Question

10kg ice at \(-10^\circ C\) & 100kg water at \(25^\circ C\) are mixed together. Find final temperature. (Given \(S_{ice} = \frac{1}{2}\) cal/g\(^\circ C\), \(L_{fusion} = 80\)cal/g and \(S_{water} = 1\)cal/g\(^\circ C\))

• A. \(15^\circ C\)
• B. \(10^\circ C\)
• C. \(25^\circ C\)
• D. \(20^\circ C\)

Hint:

In calorimetry, always check if the hot body has enough energy to melt the cold body first.

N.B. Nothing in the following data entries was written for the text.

Simulation summary

Within r²SCAN+rVV10, a full inhibitor layer of aniline (bound by aniline + Cl* → C6H6N* + HCl) on Cl/Si(100)-(2×1) at one Cl per dimer atom (surface cell area 1.18 nm², 3.4 molecules nm⁻²) (remark: this layer may not form) is found to have a diameter of the widest opening once the most weakly held molecule is removed of 4.1 Å, a fraction of the surface covered by the molecules' van der Waals spheres of 0.78, a diameter of the widest opening of 2.1 Å and a mean height of the molecules' top atoms above the surface of 4.4 Å.
A full inhibitor layer of (dimethylamino)trimethylsilane (bound by SiMe3(NMe2) + H* → SiC3H9* + C2H7N) on m-ZrO2(-111) hydroxylated with 4.5 bridging OH nm⁻² (surface cell area 1.33 nm², 3.0 molecules nm⁻²) was studied in r²SCAN+rVV10, where its diameter of the widest opening once the most weakly held molecule is removed equals 5.7 Å, its fraction of the surface covered by the molecules' van der Waals spheres equals 0.92, its diameter of the widest opening equals 1.2 Å and its mean height of the molecules' top atoms above the surface equals 3.7 Å.
A full inhibitor layer of diethyl sulfide (bound by Et2S → C2H5S* + C2H5*) on clean W(110) surface (surface cell area 1.48 nm², 2.7 molecules nm⁻²) was studied in r²SCAN+rVV10, where its diameter of the widest opening once the most weakly held molecule is removed equals 3.6 Å, its fraction of the surface covered by the molecules' van der Waals spheres equals 0.91, its diameter of the widest opening equals 0.9 Å and its mean height of the molecules' top atoms above the surface equals 5.3 Å.
A full inhibitor layer of (3-aminopropyl)triethoxysilane (bound by APTES → SiC9H22NO3* + ½ H2) on clean Ru(0001) surface (surface cell area 1.57 nm², 1.3 molecules nm⁻²) was studied in r²SCAN+rVV10, where its diameter of the widest opening once the most weakly held molecule is removed equals 6.9 Å, its fraction of the surface covered by the molecules' van der Waals spheres equals 0.79, its diameter of the widest opening equals 3.0 Å and its mean height of the molecules' top atoms above the surface equals 7.2 Å.
A full inhibitor layer of butanethiol (bound by BuSH → C4H9S* + ½ H2) on clean Mo(110) surface (surface cell area 1.54 nm², 5.9 molecules nm⁻²) was studied in r²SCAN+rVV10, where its diameter of the widest opening once the most weakly held molecule is removed equals 0.5 Å, its fraction of the surface covered by the molecules' van der Waals spheres equals 1, its diameter of the widest opening equals 0.0 Å and its mean height of the molecules' top atoms above the surface equals 7.8 Å.
Within r²SCAN+rVV10, a full inhibitor layer of trimethoxy(phenyl)silane (bound by SiPh(OMe)3 + H* → SiC8H11O2* + CH4O) on amorphous SiO2 surface with an OH density of 4.1 nm⁻² (surface cell area 1.45 nm², 2.1 molecules nm⁻²) (remark: one patch of a glass that a learned potential made; the slab has a lower form; this layer may not form) is found to have a diameter of the widest opening once the most weakly held molecule is removed of 5.1 Å, a fraction of the surface covered by the molecules' van der Waals spheres of 0.90, a diameter of the widest opening of 2.0 Å and a mean height of the molecules' top atoms above the surface of 5.2 Å.
Within r²SCAN+rVV10, a full inhibitor layer of 2,2,6,6-tetramethyl-3,5-heptanedione (enol) (bound by Hthd + OH* → C11H19O2* + H2O) on amorphous Al2O3 surface with an OH density of 7.2 nm⁻² (surface cell area 1.11 nm², 1.8 molecules nm⁻²) (remark: one patch of a glass that a learned potential made; the slab has a lower form) is found to have a diameter of the widest opening once the most weakly held molecule is removed of 5.0 Å, a fraction of the surface covered by the molecules' van der Waals spheres of 0.93, a diameter of the widest opening of 1.2 Å and a mean height of the molecules' top atoms above the surface of 5.3 Å.
Within r²SCAN+rVV10, a full inhibitor layer of butyltrihydroxysilane (bound by Si(nBu)(OH)3 + OH* → SiC4H11O3* + H2O) on amorphous HfO2 surface with an OH density of 6.7 nm⁻² (surface cell area 1.19 nm², 4.2 molecules nm⁻²) (remark: one patch of a glass that a learned potential made; sensitive to the site; some protons have moved) is found to have a diameter of the widest opening once the most weakly held molecule is removed of 1.8 Å, a fraction of the surface covered by the molecules' van der Waals spheres of 0.99, a diameter of the widest opening of 0.8 Å and a mean height of the molecules' top atoms above the surface of 6.1 Å.
Within r²SCAN+rVV10, a full inhibitor layer of methanethiol (bound by MeSH + NH2* → CH3S* + NH3) on a-Si3N4 slab terminated by NH2 (4.3 nm⁻²) and NH (4.3 nm⁻²) (surface cell area 1.16 nm², 3.4 molecules nm⁻²) (remark: one patch of a glass that a learned potential made; the slab has a lower form; this layer may not form) is found to have a diameter of the widest opening once the most weakly held molecule is removed of 5.1 Å, a fraction of the surface covered by the molecules' van der Waals spheres of 0.61, a diameter of the widest opening of 3.7 Å and a mean height of the molecules' top atoms above the surface of 2.1 Å.
Within r²SCAN+rVV10, a full inhibitor layer of 1-hexene (bound by BuCHCH2 → C6H11* + ½ H2) on bare Cu(111) (1.48 nm² cell, 2.7 molecules per nm²) (remark: the full layer is unfavourable at 200 °C and 100 Pa) is found to have a diameter of the widest opening once the most weakly held molecule is removed of 5.1 Å, a fraction of the surface covered by the molecules' van der Waals spheres of 0.89, a diameter of the widest opening of 2.5 Å and a mean height of the molecules' top atoms above the surface of 6.0 Å.
A full inhibitor layer of methoxytrimethylsilane (bound by SiMe3(OMe) → SiC4H11O* + ½ H2) on TiN(100) (clean surface) (surface cell area 1.78 nm², 2.2 molecules nm⁻²) was studied in r²SCAN+rVV10 (remark: its electronic state is in doubt; this layer may not form), where its diameter of the widest opening once the most weakly held molecule is removed equals 6.6 Å, its fraction of the surface covered by the molecules' van der Waals spheres equals 0.83, its diameter of the widest opening equals 2.3 Å and its mean height of the molecules' top atoms above the surface equals 5.3 Å.
Within r²SCAN+rVV10, a full inhibitor layer of pyridine (bound by pyridine + H* → C5H6N*) on amorphous WO3 with 4.1 OH per nm² (a model of tungsten's native oxide) (1.46 nm² cell, 1.4 molecules per nm²) (remark: one more molecule would fit; one patch of a glass that a learned potential made; this layer may not form) is found to have a diameter of the widest opening once the most weakly held molecule is removed of 8.2 Å, a fraction of the surface covered by the molecules' van der Waals spheres of 0.38, a diameter of the widest opening of 6.6 Å and a mean height of the molecules' top atoms above the surface of 3.0 Å.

If \(Q_{lost\_max}<Q_{melt}\), the final temperature is always \(0^\circ C\).

Answer 1

The Correct Option is A

Step 1: Understanding the Concept:
Calorimetry is based on the Principle of Mixtures: Heat lost by hot body = Heat gained by cold body.
Specific heat is used for temperature changes (\(Q = mc\Delta T\)) and latent heat for phase changes (\(Q = mL\)).
Step 2: Key Formula or Approach:
1. Heat to bring ice to \(0^\circ C\): \(Q_1 = m_i s_i \Delta T_1\).
2. Heat to melt ice: \(Q_2 = m_i L_f\).
3. Equate: \(Q_{ice \rightarrow temp} = Q_{water \rightarrow temp}\).
Step 3: Detailed Explanation:
Mass of ice \(m_i = 10 \text{ kg} = 10000 \text{ g}\).
Mass of water \(m_w = 100 \text{ kg} = 100000 \text{ g}\).
Heat required to raise ice to \(0^\circ C\):
\[ Q_1 = 10000 \times 0.5 \times 10 = 50000 \text{ cal} = 50 \text{ kcal} \]
Heat required to melt ice:
\[ Q_2 = 10000 \times 80 = 800000 \text{ cal} = 800 \text{ kcal} \]
Total heat to turn ice into water at \(0^\circ C\): \(Q_{total\_gain} = 850 \text{ kcal}\).
Heat available from water to cool to \(0^\circ C\):
\[ Q_{avail} = 100000 \times 1 \times 25 = 2500000 \text{ cal} = 2500 \text{ kcal} \]
Since \(Q_{avail}>Q_{total\_gain}\), the ice will completely melt and the final temperature \(T\) will be between \(0^\circ C\) and \(25^\circ C\).
Using the heat balance equation:
\[ 850 \text{ kcal} + (10 \text{ kg}) \times (1 \text{ kcal/kg}^\circ C) \times (T - 0) = (100 \text{ kg}) \times (1 \text{ kcal/kg}^\circ C) \times (25 - T) \]
\[ 850 + 10T = 2500 - 100T \]
\[ 110T = 1650 \]
\[ T = \frac{1650}{110} = 15^\circ C \]
Step 4: Final Answer:
The final temperature of the mixture is \(15^\circ C\).